* **Text excerpt**:
P.S. in the end i settled on writing simple custom function, which utilizes the great RccpRoll package. I found RccpRoll to be wicked fast, much faster than other rolling methods, which is important to me, as my data is several million rows.

the code for the function looks like this(i've added some NAs in the beggining since RccpRoll returns data without NAs):

require(RcppRoll)
my.rollmean.weighted <- function(vec1,vec2,width){
   return(c(rep(NA,width-1),roll_sum(vec1*vec2,width)/roll_sum(vec2,width)))

* **Exercise requirements**:
According to the text excerpt on a custom rolling function, how many rows does the writer's data have?

* **Dataset entries**:
[AM05] BaF₅ISn₂ (space group Pmma), V_Ba×, 36-atom cell, from the pure elements (remark: doubtful: it includes the strain energy of another functional's geometry): E_f = 9.57 eV
[DFT-r2SCAN] (100)-oriented IrZn₈ surface (space group I4/mmm), 16.3 Å film: DOS near EF (about ±0.2 eV) = 0.313 states/eV per atom
[HISS] MgRu2Al3 (space group P4/mmm), (101) surface, 11.7 Å film (remark: doubtful: it includes the strain energy of another functional's geometry): specific surface energy = 2.37 J m-2
[HISS] Hf₂MoO₆ (space group P1̄): calculated gap between the highest occupied and lowest unoccupied levels = 3.002 eV, largest on-site spin moment = 1.307 μB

| Formula | Theory | log₁₀ of the nucleation density in islands/cm² | Fraction of the seed layer still exposed at 1 ML [%] |
|---|---|---|---|
| Rh/Rh(100) at 640 K and 3 ML/s | PBE barriers and bonds in kinetic Monte Carlo | 12.73 | 10.3 |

* **Exercise solution**:
Several million.